Recently, a photo has been circulating throughout Russian-language Facebook, Twitter, and other social media.
It is purported to be a photo of a Soviet supermarket from the 1960s or 1970s. The shelves and freezer displays are fully stocked, suggesting the author was trying to refute the well-known stereotype about Soviet stores with lines of customers and empty shelves.
In fact, the photo is a fake. Russian and Ukrainian social media users quickly spotted two key flaws in the photo. The font used on the hanging signs which read “meat,” “fish,” and “cakes” is Arial narrow, which did not exist in the 1960s. But there’s an even more obvious clue anyone can spot: in the background is a mirrored sign reading “CANDY,” in English.
The photo actually depicts an American supermarket. One version of the real photo is marked as belonging to Getty Images. It was also used on the cover of a book called Promises to Keep: The United States Since World War II by Paul S. Boyer.
Fake or misleading photos are often a staple of modern Russian propaganda. More often than not, they are quickly debunked by Russian social media users before anyone else. While they are sometimes spread by obscure blogs or media outlets, they can also be used by major state-run media networks.
Last year, Polygraph.info reported that the state-run news agency TASS had circulated photo “evidence” confirming the death of Islamic State leader Abu Baqr al-Baghdadi.
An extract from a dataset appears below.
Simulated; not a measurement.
{"formula": "La2MgAl3", "space_group": "P6_3/mmc", "property": "optical response and colour of a metal", "method": {"name": "r²SCAN", "program": "dft", "known_error": "In our tests on 21 metals, its reflectance near 633 nm missed the measured one by 4 percentage points in the median, but by 19 to 28 in copper, TiN and AuAl₂, and in an earlier test by 38 in VN."}, "notes": ["The spectrum is that of independent particles, without local fields or spin–orbit coupling. The free electrons' damping isn't calculated, but taken as 0.1 eV. The transitions between bands are smeared by 0.1 eV, and their lifetimes, which would smooth peaks and dips, are left out.", "A reflectance is a flat surface's at normal incidence, and the colour is that of its mirror reflection in daylight. They and ε are means over polarisations. The film is free-standing and has that mean ε, and the sunlight is AM1.5G. The sphere is far smaller than the wavelength, and a value for a range is a mean over photon energy.", "r²SCAN misplaces the f levels of La, so the transitions from or to them are unreliable.", "The lowest plasmon is taken as the first energy at which ε₁ rises through zero with an ε₂ under 2, or under 5 if that zero is sharp. The strongest peak of energy loss can lie far higher. Over 8 eV ε₁ often grazes zero, so the plasmon can be many eV wide, and another zero could have counted. Its energy hasn't been tested against measurement."], "values": {"unscreened_plasma_energy_of_free_electrons_eV": 3.03, "least_unscreened_plasma_energy_over_polarisations_eV": 2.94, "polarisation_of_plasmon_and_onset": "none, as they are those of the mean ε", "lowest_plasmon_eV": 12.43, "interband_onset_eV": null, "reflectance_percent": {"450 nm": 63, "550 nm": 65, "633 nm": 61, "650 nm": 61}, "permittivity_at_633_nm": {"ε1": -1.2, "ε2": 29}, "interband_ε2": {"0.5 eV": 63, "0.75 eV": 54, "1 eV": 43, "1.25 eV": 38, "1.5 eV": 31, "2 eV": 30, "3 eV": 13, "5 eV": 7.1}, "plasmonic_quality_−ε1/ε2_at_633_nm": 0.04, "colour_CIELAB": {"L*": 84, "a*": -3, "b*": 1, "C*": 3}, "sunlight_absorbed_by_an_opaque_piece_percent": 37, "daylight_through_a_10_nm_film_percent": 15, "width_of_hyperbolic_range_eV": 0.0, "absorption_of_a_small_sphere_in_water_um2_per_um3": {"400 to 700 nm": 12, "700 to 1350 nm": 4.0}, "mean_interband_ε2_from_800_to_2500_nm": 45}, "structure": {"cell": {"a": 5.935, "c": 9.286}, "sites": [["La", "4f", "1/3", "2/3", 0.0789], ["Mg", "2a", 0, 0, 0], ["Al", "6h", 0.8246, 0.6492, 0.25]], "relaxed_in": "r²SCAN", "starting_structure": "a calculated one from the Alexandria database"}, "ground_state": {"method": "r²SCAN", "program": "dft", "energy_above_hull_meV_per_atom": 0, "magnetic_order": "none"}, "notes_on_the_results": {"notes": ["The free electrons' plasma energy is 3.03 eV (2.9 across c and 3.2 along c). The mean ε₁ first rises through zero at 0.45 eV, but with an ε₂ of 70 that is too damped to count as a plasmon. The lowest zero that is sharp, or has little loss, is the plasmon at 12.43 eV.", "The mean ε₂ of the transitions between bands is already over 1 at 0.3 eV, the lowest energy that is looked at, so no onset is given. A clear window, in which it stays under 1 just above the plasmon, is looked for only where the plasmon lies under 5 eV.", "At 633 nm, by axis, ε is −5.3 + 29i across c and 7.0 + 30i along c. Depending on the polarisation, it reflects 63% across c and 57% along c, a contrast of 6 points.", "The absorption of a small sphere of it in water has no strong, clear peak between 0.5 and 5 eV, but rises to 75 μm² per μm³ by 5 eV. The sphere's plasmon needs ε₁ near −3.5 and a small ε₂.", "From 0.85 eV to 2.16 eV, ε₁ is negative for one polarisation and positive for another, and that is the widest of several such stretches. But to count as hyperbolic it has to be larger in size than ε₂ in both, and no such range is 0.05 eV wide. Within that stretch it comes nearest at 2.02 eV, where ε is −6.2 + 29i across c and 6.7 + 32i along c."]}, "run_times": {"this_property": ["r²SCAN single point with independent-particle optics (12 atoms, 320 k-points, 171 bands, k·p interpolation between the k-points): 1.8 min on 4 vCPUs (AMD EPYC)."]}}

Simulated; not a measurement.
{"formula": "GaSb", "space_group": "F-43m", "property": "point defect", "of": {"defect": "Er on Ga's site"}, "method": {"name": "r²SCAN+rVV10 supercell at one k-point, searched from several starting structures in PBEsol, corrected for its size, and set against HSE06's band edges, with the energies of the states that are stable or nearly so from a larger supercell of 128 atoms, with the 4f electrons of Er held in the core, as many as Er³⁺ has", "program": "VASP 6.6.1, with our DFT code for the band edges and the permittivity, and pydefect 0.10.1 for the correction", "known_error": "This sort of defect wasn't checked systematically, but donors' levels deeper than 0.1 eV were 0.4 eV from measured ones on average, and anion vacancies' 0.6 eV; any level at which the 4f shell of Er gains or loses an electron is missing, and so is any charge that needs one; formation energies were 0.5 eV off for Schottky and Frenkel pairs, nearly all in halides, and a like calculation of neutral oxygen vacancies was 0.8 eV off; those tests had no larger supercell."}, "notes": ["Charges from +2 to −4 were calculated, in a supercell of 54 atoms whose images lie 12.9 Å apart. There, at one mean-value k-point, away from Γ, VASP relaxed 28 defect structures with PBEsol, and then, with r²SCAN+rVV10, the best at each charge that the defect held. A relaxation stops, often at its first step in the second functional, once it is predicted to gain under 4 meV more in the first or 8 meV in the second, and that gain is counted. One that runs out of steps may have up to 50 meV left. The size correction (after Kumagai and Oba) uses a static permittivity of 16.2. Across a direct gap of only 0.52 eV that permittivity may be too large, and so the correction too small.", "The 4f electrons of Er are held in the core, so any band edge, level or trapping that they would bring is left out.", "The remaining notes are on the crystal's structure and ground state.", "Without spin–orbit coupling, a narrow gap in r²SCAN+rVV10 of a compound of Sb, Te, Hg or Tl can be too wide as well as too narrow.", "With spin–orbit coupling a gap in r²SCAN+rVV10 is usually too narrow, so it needn't be nearer the real one than the gap without."], "caution": "Some of these results are doubtful; see the notes after them.", "values": {"host_band_gap_eV": 0.87, "stable_charges": [0], "transition_levels": [], "formation_energy_with_fermi_level_at_valence_band_top_eV": {"+2": 2.75, "0": 2.22, "-1": 3.29, "-2": 4.5}, "formation_energy_with_fermi_level_in_mid_gap_eV": 2.22, "growth_for_these_energies": {"favours_the_defect": "most", "chemical_potentials_from_elements_at_0_K_eV": {"Er": -2.69, "Ga": -0.41}, "in_equilibrium_with": ["solid ErSb from the Materials Project"]}}, "structure": {"cell": {"a": 6.104}, "sites": [["Ga", "4a", 0, 0, 0], ["Sb", "4c", 0.25, 0.25, 0.25]], "relaxed_in": "r²SCAN+rVV10", "starting_structure": "a calculated one from the Materials Project"}, "ground_state": {"method": "r²SCAN+rVV10", "program": "our DFT code", "energy_above_hull_meV_per_atom": 0, "magnetic_order": "none"}, "notes_on_the_results": {"notes": ["Aligned by the mean electrostatic potential, HSE06's valence-band top lies 0.14 eV below r²SCAN+rVV10's, and its conduction-band bottom 0.23 eV above r²SCAN+rVV10's, whose gap is 0.50 eV with the supercell's settings. These values leave out spin–orbit coupling, which narrows the ground state's gap by 0.22 eV. Unless it is said below, a deep level stays put while those edges move, so its depth changes by that edge's shift.", "With r²SCAN+rVV10, VASP also relaxed the states that are stable or nearly so in a larger supercell, of 128 atoms whose images lie 17.3 Å apart, and corrected them likewise. That changed their energies by +0.17 eV at 0 and +0.13 eV at −1. The results include those changes, while the structures and any other state's energy are the first cell's. Counting from the valence-band top, the first cell alone gave no level in the gap. A still larger cell might move the formation energy by up to as much again, either way.", "The defect is neutral at every Fermi level, with no level in the gap. No positive state was found to be stable in the gap (though the crossing (+2/0) lies only 0.27 eV inside the valence band). No negative state was found to be stable in the gap (though the crossing (0/−1) lies only 0.20 eV inside the conduction band).", "At a charge of 0, it has 6 Sb at 2.92 to 3.25 Å and 3 Ga at 2.96 to 2.99 Å, where Ga had 4 Sb at 2.64 Å, and lies 2.3 Å off the site.", "At a charge of −2 it or the atoms near it can rearrange, but the best such structure that was found misses being stable by 0.53 eV where it comes nearest: it has 3 Ga at 2.69 to 3.07 Å and 6 Sb at 2.99 to 3.27 Å, where Ga had 4 Sb at 2.64 Å, and lies 2.4 Å off the site, and 2 Sb atoms have moved 0.6 to 0.7 Å off their sites.", "With the Fermi level at the valence-band top, the formation energy is 6.34 eV at a charge of −3 and 7.55 eV at −4. By these runs those charges are never stable, and in a larger cell the defect may not keep them.", "At a charge of +2, where it isn't stable, the last carriers may be the band's own, which only so small a cell holds near the defect. At a charge of 0 it has moved so far that it is really an interstitial beside a vacancy. An electron that might trap itself beside it wasn't sought. Only the nearest neighbours are listed, so longer bonds may be left out."]}, "run_times": {"this_property": ["Our DFT code, r²SCAN single point, 2 runs (2 atoms): 3 s (6×6×6 k-mesh) and 4 s (9×9×9 k-mesh) on 4 vCPUs (AMD EPYC).", "Our DFT code, r²SCAN single point with band energies, 3 runs (2 atoms, 7×7×7 k-mesh): from 3 s (bands at 9 k-points) to 5 s (bands at 83 k-points) on 4 vCPUs (AMD EPYC), summing to 12 s.", "Our DFT code, HSE06 single point with band energies (2 atoms, 7×7×7 k-mesh, bands at 3 k-points): 19 s on 16 vCPUs (AMD EPYC).", "Our DFT code, r²SCAN DFPT Γ-point phonons, permittivity and Born charges with their ground state (2 atoms, 9×9×9 k-mesh, 9×9×9 k-mesh for the density and further k-points of its own for the field's response): 13 s on 4 vCPUs (AMD EPYC).", "pydefect, finite-size charge corrections, 31 runs: 2 to 3 s each on 4 vCPUs (AMD EPYC), summing to 64 s.", "Its runs, timed or not, include those on the perfect crystal, and any on an element, but not those behind its hull of competing phases."]}}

A more egregious example was aired on a program on one of Russia’s largest state-owned TV networks, Channel One, in November of 2014. The satellite photo supposedly depicted a “Ukrainian Air Force” fighter plane shooting down the Malaysian Airlines flight MH17, which occurred in July of that year. The photo was shown to be a poorly-done alteration in a computer program like Adobe Photoshop. It was debunked almost immediately after Channel One aired it.